Oxygen and neodymium isotope measurements of conodonts, phosphatic brachiopods, and authigenic phosphate show an 2-3 unit e_Nd increase but no consistent d¹⁸O_phos trends across the Dubuque/Maquoketa contact in NE Iowa and SE Minnesota. The lithologic transition between the limestone-rich Dubuque Formation, and the shalely Maquoketa Formation was sampled on a north-south transect at three locations in IA and MN. The contact between the two formations is a phosphatic hardground and interpretations from previous models have suggested that the phosphate was deposited during an upwelling of cool, nutrient rich, oxygen poor water. We tested this hypothesis using d¹⁸O_phos of species-specific conodont separates where possible (to minimize potential artifacts introduced by varying species abundances in mixed conodont assemblages). In addition, mixed separates, inarticulate brachiopods and authigenic phosphate were all sampled to increase the number of temperature estimates and to assess diagenetic overprinting. We tested for water mass changes through e_Nd measurements on the brachiopod Leptobolus.

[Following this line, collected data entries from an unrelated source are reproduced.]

Relaxed structures from a DFT study of these cases:
- the etch step (*Si)3SiH + H2O2(g) → (*Si)3Si(OH) + H2O(g) (H2O2 replacing H) on Si(111), with one H on each top Si atom
- the etch step H2O2(g) → H2O (near the surface, with no covalent bond to it) + O (on a further Si and a further H), with the surface's Si-H parted (the first reaction of H2O2 near the Si-H end group's bond of (*Si)3SiH) on Si(111), with one H on each top Si atom

They can include metastable forms and reference structures, such as a clean host or a free molecule. Learned potentials proposed many of the starting structures, and made any amorphous part.

A slab (H18OSi54), relaxed in r2SCAN+rVV10 with the first 27 atoms held:
73
Lattice="11.531 0 0 -5.7655 9.9861 0 0 0 22.5" pbc="T T F"
H 1.922 1.11 6
H 5.765 1.11 6
H 9.609 1.11 6
H 0 4.438 6
H 3.844 4.438 6
H 7.687 4.438 6
H -1.922 7.767 6
H 1.922 7.767 6
H 5.766 7.767 6
Si 1.922 1.11 7.496
Si 5.765 1.11 7.496
Si 9.609 1.11 7.496
Si 0 4.438 7.496
Si 3.844 4.438 7.496
Si 7.687 4.438 7.496
Si -1.922 7.767 7.496
Si 1.922 7.767 7.496
Si 5.766 7.767 7.496
Si 0 0 8.28
Si 3.844 0 8.28
Si 7.687 0 8.28
Si -1.922 3.329 8.28
Si 1.922 3.329 8.28
Si 5.766 3.329 8.28
Si -3.844 6.657 8.28
Si 0 6.657 8.28
Si 3.844 6.657 8.28
Si 0.001 0 10.63
Si 3.844 0 10.631
Si 7.687 0 10.629
Si -1.921 3.328 10.63
Si 1.922 3.327 10.629
Si 5.766 3.327 10.629
Si -3.842 6.657 10.629
Si 0 6.657 10.629
Si 3.844 6.658 10.627
Si 0.001 2.218 11.418
Si 3.844 2.221 11.418
Si 7.688 2.218 11.418
Si -1.921 5.546 11.417
Si 1.924 5.546 11.41
Si 5.765 5.547 11.409
Si -3.843 8.875 11.418
Si 0.001 8.875 11.418
Si 3.845 8.877 11.414
Si 0.002 2.218 13.77
Si 3.844 2.213 13.772
Si 7.687 2.217 13.77
Si -1.92 5.544 13.768
Si 1.928 5.54 13.761
Si 5.762 5.54 13.76
Si -3.842 8.875 13.771
Si 0 8.875 13.77
Si 3.845 8.876 13.765
Si 1.922 1.106 14.537
Si 5.768 1.106 14.536
Si 9.611 1.108 14.529
Si 0.004 4.438 14.529
Si 3.846 4.425 14.548
Si 7.687 4.437 14.529
Si -1.92 7.762 14.531
Si 1.924 7.76 14.521
Si 5.766 7.76 14.521
H 1.919 1.1 16.031
H 5.772 1.1 16.031
H 9.611 1.104 16.025
H 0.003 4.441 16.025
H 7.688 4.441 16.024
H -1.92 7.762 16.027
H 1.932 7.758 16.019
H 5.759 7.756 16.019
O 3.847 4.318 16.207
H 3.867 5.141 16.702

A slab (H18OSi54), relaxed in r2SCAN+rVV10 with the first 27 atoms held:
73
Lattice="11.531 0 0 -5.7655 9.9861 0 0 0 22.5" pbc="T T F"
H 1.922 1.11 6
H 5.765 1.11 6
H 9.609 1.11 6
H 0 4.438 6
H 3.844 4.438 6
H 7.687 4.438 6
H -1.922 7.767 6
H 1.922 7.767 6
H 5.766 7.767 6
Si 1.922 1.11 7.496
Si 5.765 1.11 7.496
Si 9.609 1.11 7.496
Si 0 4.438 7.496
Si 3.844 4.438 7.496
Si 7.687 4.438 7.496
Si -1.922 7.767 7.496
Si 1.922 7.767 7.496
Si 5.766 7.767 7.496
Si 0 0 8.28
Si 3.844 0 8.28
Si 7.687 0 8.28
Si -1.922 3.329 8.28
Si 1.922 3.329 8.28
Si 5.766 3.329 8.28
Si -3.844 6.657 8.28
Si 0 6.657 8.28
Si 3.844 6.657 8.28
Si 0.001 0 10.63
Si 3.844 0 10.63
Si -1.921 3.328 10.63
Si 1.922 3.328 10.629
Si 5.766 3.325 10.628
Si -3.842 6.658 10.629
Si 0.001 6.657 10.63
Si 3.841 6.658 10.628
Si 1.922 9.985 10.63
Si 0.001 2.218 11.418
Si 3.843 2.22 11.416
Si 7.689 2.218 11.416
Si -1.921 5.547 11.418
Si 1.924 5.544 11.417
Si 5.764 5.546 11.404
Si -3.843 8.876 11.418
Si 0.001 8.876 11.418
Si 3.845 8.876 11.417
Si 0.003 2.219 13.769
Si 3.845 2.225 13.769
Si 7.688 2.216 13.768
Si -1.916 5.547 13.77
Si 1.928 5.544 13.77
Si 5.766 5.547 13.752
Si -3.84 8.879 13.77
Si 0.003 8.876 13.77
Si 3.843 8.875 13.769
Si 1.926 1.111 14.533
Si 5.765 1.109 14.53
Si 9.612 1.109 14.53
Si 0.005 4.437 14.534
Si 7.689 4.438 14.52
Si -1.919 7.766 14.531
Si 1.923 7.763 14.532
Si 5.769 7.765 14.522
Si 3.853 4.443 14.552
H 1.923 1.106 16.028
H 5.77 1.107 16.026
H 9.611 1.108 16.025
H -0.001 4.436 16.028
H 7.677 4.442 16.018
H -1.92 7.766 16.027
H 1.923 7.769 16.027
H 5.768 7.753 16.019
O 3.813 4.434 16.215
H 4.574 4.792 16.678

A slab (H18OSi54), relaxed in r2SCAN+rVV10 with the first 27 atoms held:
73
Lattice="11.531 0 0 -5.7655 9.9861 0 0 0 22.5" pbc="T T F"
H 1.922 1.11 6
H 5.766 1.11 6
H 9.609 1.11 6
H 0 4.438 6
H 3.844 4.438 6
H 7.687 4.438 6
H -1.922 7.767 6
H 1.922 7.767 6
H 5.766 7.767 6
Si 1.922 1.11 7.496
Si 5.766 1.11 7.496
Si 9.609 1.11 7.496
Si 0 4.438 7.496
Si 3.844 4.438 7.496
Si 7.687 4.438 7.496
Si -1.922 7.767 7.496
Si 1.922 7.767 7.496
Si 5.766 7.767 7.496
Si 0 0 8.28
Si 3.844 0 8.28
Si 7.687 0 8.28
Si -1.922 3.329 8.28
Si 1.922 3.329 8.28
Si 5.766 3.329 8.28
Si -3.844 6.658 8.28
Si 0 6.658 8.28
Si 3.844 6.658 8.28
Si 0 -0.001 10.629
Si 3.844 -0.001 10.629
Si 7.688 0 10.63
Si -1.923 3.33 10.629
Si 1.921 3.328 10.627
Si 5.767 3.329 10.629
Si -3.844 6.657 10.631
Si 0 6.658 10.629
Si 3.845 6.659 10.629
Si 0 2.219 11.414
Si 3.844 2.22 11.41
Si 7.688 2.219 11.418
Si -1.921 5.548 11.418
Si 1.924 5.547 11.41
Si 5.764 5.546 11.417
Si -3.843 8.877 11.418
Si 0.001 8.877 11.417
Si 3.844 8.877 11.418
Si 0 2.219 13.764
Si 3.848 2.226 13.76
Si 7.688 2.22 13.77
Si -1.921 5.549 13.771
Si 1.931 5.547 13.76
Si 5.771 5.55 13.771
Si -3.842 8.876 13.771
Si 0.003 8.878 13.768
Si 3.846 8.876 13.77
Si 1.927 1.112 14.521
Si 5.765 1.11 14.529
Si 9.611 1.109 14.529
Si 0.006 4.439 14.521
Si 3.856 4.444 14.547
Si 7.691 4.438 14.536
Si -1.918 7.768 14.531
Si 1.923 7.764 14.529
Si 5.768 7.769 14.536
H 1.925 1.12 16.019
H 5.763 1.107 16.024
H 9.614 1.112 16.025
H 0.013 4.434 16.019
H 7.697 4.438 16.031
H -1.917 7.768 16.027
H 1.919 7.763 16.024
H 5.772 7.773 16.031
O 3.95 4.498 16.206
H 3.239 4.084 16.703

A slab (H20O2Si54), relaxed in r2SCAN+rVV10 with the first 27 atoms held:
76
Lattice="11.531 0 0 -5.7655 9.9861 0 0 0 25" pbc="T T F"
H 1.922 1.11 6
H 5.765 1.11 6
H 9.609 1.11 6
H 0 4.438 6
H 3.844 4.438 6
H 7.687 4.438 6
H -1.922 7.767 6
H 1.922 7.767 6
H 5.766 7.767 6
Si 1.922 1.11 7.496
Si 5.765 1.11 7.496
Si 9.609 1.11 7.496
Si 0 4.438 7.496
Si 3.844 4.438 7.496
Si 7.687 4.438 7.496
Si -1.922 7.767 7.496
Si 1.922 7.767 7.496
Si 5.766 7.767 7.496
Si 0 0 8.28
Si 3.844 0 8.28
Si 7.687 0 8.28
Si -1.922 3.329 8.28
Si 1.922 3.329 8.28
Si 5.766 3.329 8.28
Si -3.844 6.657 8.28
Si 0 6.657 8.28
Si 3.844 6.657 8.28
Si 0 0 10.63
Si 3.843 0.001 10.629
Si 7.689 0.002 10.63
Si 1.922 3.327 10.63
Si 5.765 3.327 10.632
Si 9.607 3.325 10.631
Si -3.844 6.658 10.628
Si 0.003 6.654 10.623
Si 3.844 6.658 10.629
Si 0 2.218 11.42
Si 3.844 2.218 11.424
Si 7.686 2.219 11.429
Si -1.918 5.548 11.405
Si 1.924 5.546 11.414
Si 5.766 5.547 11.415
Si -3.843 8.876 11.417
Si 0.001 8.872 11.403
Si 3.845 8.876 11.417
Si 0.003 8.867 13.747
Si 0.001 2.219 13.772
Si 3.841 2.22 13.779
Si 7.688 2.219 13.789
Si 1.925 5.546 13.764
Si -1.91 5.553 13.75
Si 5.764 5.551 13.766
Si -3.842 8.877 13.768
Si 3.844 8.877 13.769
Si 1.921 1.107 14.538
Si 5.76 1.091 14.518
Si 9.614 1.107 14.54
Si 0.003 4.439 14.53
Si 3.844 4.44 14.538
Si 7.7 4.453 14.512
Si -1.918 7.767 14.523
Si 1.923 7.765 14.525
Si 5.768 7.768 14.531
H 5.735 1.01 16.012
H 1.919 1.103 16.033
H 9.616 1.1 16.036
H -0.004 4.448 16.024
H 3.83 4.459 16.033
H 7.751 4.503 16.007
H -1.908 7.761 16.017
H 1.913 7.77 16.021
H 5.768 7.763 16.026
H 6.202 4.045 17
H 6.927 1.785 17.241
O 5.827 3.291 17.481
O 7.04 2.567 17.804

A slab (H20O2Si54), relaxed in r2SCAN+rVV10 with the first 27 atoms held:
76
Lattice="11.531 0 0 -5.7655 9.9861 0 0 0 25" pbc="T T F"
H 1.922 1.11 6
H 5.765 1.11 6
H 9.609 1.11 6
H 0 4.438 6
H 3.844 4.438 6
H 7.687 4.438 6
H -1.922 7.767 6
H 1.922 7.767 6
H 5.766 7.767 6
Si 1.922 1.11 7.496
Si 5.765 1.11 7.496
Si 9.609 1.11 7.496
Si 0 4.438 7.496
Si 3.844 4.438 7.496
Si 7.687 4.438 7.496
Si -1.922 7.767 7.496
Si 1.922 7.767 7.496
Si 5.766 7.767 7.496
Si 0 0 8.28
Si 3.844 0 8.28
Si 7.687 0 8.28
Si -1.922 3.329 8.28
Si 1.922 3.329 8.28
Si 5.766 3.329 8.28
Si -3.844 6.657 8.28
Si 0 6.657 8.28
Si 3.844 6.657 8.28
Si 0.003 0.001 10.627
Si 3.843 0.002 10.63
Si 7.687 0.002 10.629
Si -1.921 3.33 10.629
Si 1.922 3.331 10.631
Si 5.765 3.329 10.629
Si -3.843 6.659 10.628
Si 0 6.658 10.631
Si 3.842 6.657 10.63
Si 0.001 2.219 11.413
Si 3.844 2.221 11.418
Si 7.688 2.221 11.416
Si -1.922 5.549 11.417
Si 1.921 5.549 11.428
Si 5.767 5.549 11.413
Si -3.842 8.877 11.418
Si 0 8.878 11.416
Si 3.847 8.878 11.407
Si 0.002 2.221 13.761
Si 3.843 2.22 13.771
Si 7.689 2.222 13.767
Si -1.919 5.547 13.767
Si 1.915 5.542 13.786
Si 5.767 5.548 13.763
Si -3.839 8.878 13.77
Si -0.006 8.881 13.769
Si 3.852 8.882 13.754
Si 1.92 1.111 14.532
Si 5.768 1.113 14.531
Si 9.613 1.111 14.524
Si -0.009 4.43 14.545
Si 3.85 4.439 14.534
Si 7.689 4.441 14.529
Si -1.92 7.763 14.537
Si 1.928 7.778 14.508
Si 5.768 7.767 14.524
H 1.918 1.112 16.027
H 5.77 1.107 16.027
H 9.615 1.103 16.02
H -0.036 4.403 16.034
H 3.87 4.441 16.03
H 7.687 4.443 16.025
H -1.919 7.766 16.032
H 1.947 7.825 16.008
H 5.756 7.766 16.021
H 2.245 6.227 16.964
O 1.889 5.594 17.609
O 0.598 6.199 17.874
H 0.747 6.549 18.761

A slab (H20O2Si54), relaxed in r2SCAN+rVV10 with the first 27 atoms held:
76
Lattice="11.531 0 0 -5.7655 9.9861 0 0 0 25" pbc="T T F"
H 1.922 1.11 6
H 5.765 1.11 6
H 9.609 1.11 6
H 0 4.438 6
H 3.844 4.438 6
H 7.687 4.438 6
H -1.922 7.767 6
H 1.922 7.767 6
H 5.766 7.767 6
Si 1.922 1.11 7.496
Si 5.765 1.11 7.496
Si 9.609 1.11 7.496
Si 0 4.438 7.496
Si 3.844 4.438 7.496
Si 7.687 4.438 7.496
Si -1.922 7.767 7.496
Si 1.922 7.767 7.496
Si 5.766 7.767 7.496
Si 0 0 8.28
Si 3.844 0 8.28
Si 7.687 0 8.28
Si -1.922 3.329 8.28
Si 1.922 3.329 8.28
Si 5.766 3.329 8.28
Si -3.844 6.657 8.28
Si 0 6.657 8.28
Si 3.844 6.657 8.28
Si 7.688 0 10.628
Si -1.922 3.329 10.629
Si 1.922 3.335 10.632
Si 5.766 3.329 10.628
Si -3.843 6.657 10.629
Si 0.005 6.654 10.632
Si 3.84 6.655 10.633
Si -5.765 9.985 10.627
Si -1.924 9.984 10.626
Si 0.002 2.218 11.41
Si 3.843 2.217 11.405
Si 7.688 2.219 11.415
Si -1.92 5.548 11.415
Si 1.924 5.549 11.446
Si 5.766 5.548 11.416
Si -3.844 8.875 11.417
Si -0.001 8.876 11.408
Si 3.845 8.876 11.413
Si 0 2.218 13.759
Si 3.845 2.217 13.752
Si 7.688 2.219 13.766
Si -1.922 5.547 13.766
Si 5.767 5.547 13.767
Si 1.925 5.552 13.813
Si -3.846 8.872 13.769
Si 0.001 8.876 13.755
Si 3.843 8.876 13.762
Si 1.924 1.11 14.519
Si 5.764 1.107 14.519
Si 9.612 1.108 14.523
Si -0.006 4.431 14.535
Si 3.856 4.425 14.533
Si 7.689 4.438 14.528
Si -1.918 7.767 14.526
Si 1.92 7.785 14.541
Si 5.762 7.765 14.532
H 1.927 1.121 16.016
H 5.758 1.105 16.016
H 9.617 1.109 16.019
H -0.053 4.393 16.03
H 3.91 4.37 16.024
H 7.69 4.437 16.024
H -1.913 7.769 16.022
H 5.762 7.767 16.028
H 1.911 7.864 16.028
O 1.845 5.619 17.399
H 1.983 4.683 17.6
O 3.129 6.163 17.808
H 2.842 6.759 18.513

A slab (H20O2Si54), relaxed in r2SCAN+rVV10 with the first 27 atoms held:
76
Lattice="11.531 0 0 -5.7655 9.9861 0 0 0 25" pbc="T T F"
H 1.922 1.11 6
H 5.765 1.11 6
H 9.609 1.11 6
H 0 4.438 6
H 3.844 4.438 6
H 7.687 4.438 6
H -1.922 7.767 6
H 1.922 7.767 6
H 5.766 7.767 6
Si 1.922 1.11 7.496
Si 5.765 1.11 7.496
Si 9.609 1.11 7.496
Si 0 4.438 7.496
Si 3.844 4.438 7.496
Si 7.687 4.438 7.496
Si -1.922 7.767 7.496
Si 1.922 7.767 7.496
Si 5.766 7.767 7.496
Si 0 0 8.28
Si 3.844 0 8.28
Si 7.687 0 8.28
Si -1.922 3.329 8.28
Si 1.922 3.329 8.28
Si 5.766 3.329 8.28
Si -3.844 6.657 8.28
Si 0 6.657 8.28
Si 3.844 6.657 8.28
Si -0.001 0.003 10.63
Si 3.845 0.003 10.63
Si 7.688 0 10.629
Si -1.919 3.325 10.63
Si 1.92 3.328 10.634
Si 5.764 3.325 10.63
Si -3.842 6.657 10.619
Si 0.003 6.658 10.63
Si 3.841 6.658 10.63
Si 0.002 2.219 11.433
Si 3.842 2.22 11.43
Si 7.688 2.218 11.416
Si -1.922 5.547 11.404
Si 1.922 5.546 11.427
Si 5.769 5.548 11.398
Si -3.843 8.873 11.401
Si 0.001 8.877 11.418
Si 3.844 8.877 11.417
Si -1.922 5.549 13.749
Si 5.775 5.551 13.741
Si -3.843 8.874 13.744
Si 0.006 2.214 13.793
Si 3.837 2.211 13.789
Si 7.69 2.217 13.767
Si 1.918 5.547 13.785
Si -0.001 8.876 13.771
Si 3.846 8.876 13.768
Si 1.921 1.086 14.548
Si 5.77 1.109 14.535
Si 9.608 1.107 14.538
Si -0.012 4.442 14.535
Si 3.86 4.446 14.513
Si 7.69 4.44 14.517
Si -1.927 7.764 14.519
Si 1.924 7.77 14.533
Si 5.772 7.764 14.517
H 1.93 0.996 16.034
H 5.776 1.109 16.032
H 9.596 1.101 16.033
H -0.09 4.495 16.027
H 3.951 4.513 16.008
H 7.683 4.451 16.013
H -1.939 7.763 16.015
H 1.924 7.774 16.03
H 5.782 7.754 16.012
O 1.813 3.301 17.111
H 3.684 3.121 17.239
H 1.587 4.07 17.653
O 2.974 2.796 17.817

No apparent temperature trends were observed through the interval in any of the d¹⁸O_phos results, but an offset of ~1‰ between the conodonts Drepanoistodus suberectus and Panderodus gracilis was present. In addition, e_Nd values from the Dubuque range from -12.8 to -11.4 and increase to -10.9 to -9.5 in the overlying Maquoketa. Our results are consistent with a paleoceanographic model influenced by sea level rise. The Dubuque and Maquoketa represent a transgressive-regressive subcycle with highstand occurring at the contact between the two formations. During the transgression, fresh-water runoff from the Taconic highlands could have driven a quasi-estuarine gyre that resulted in surface currents flowing basinward and out of the epeiric sea while cool ocean water flowed into the epeiric sea through the Sebree Trough. The incursion of ocean water and runoff from the Taconic highlands is reflected as increasing e_Nd. This interpretation and the apparent lack of temperature change suggests that the Dubuque/Maquoketa transition is best interpreted as a change in circulation patterns rather than a climatic event.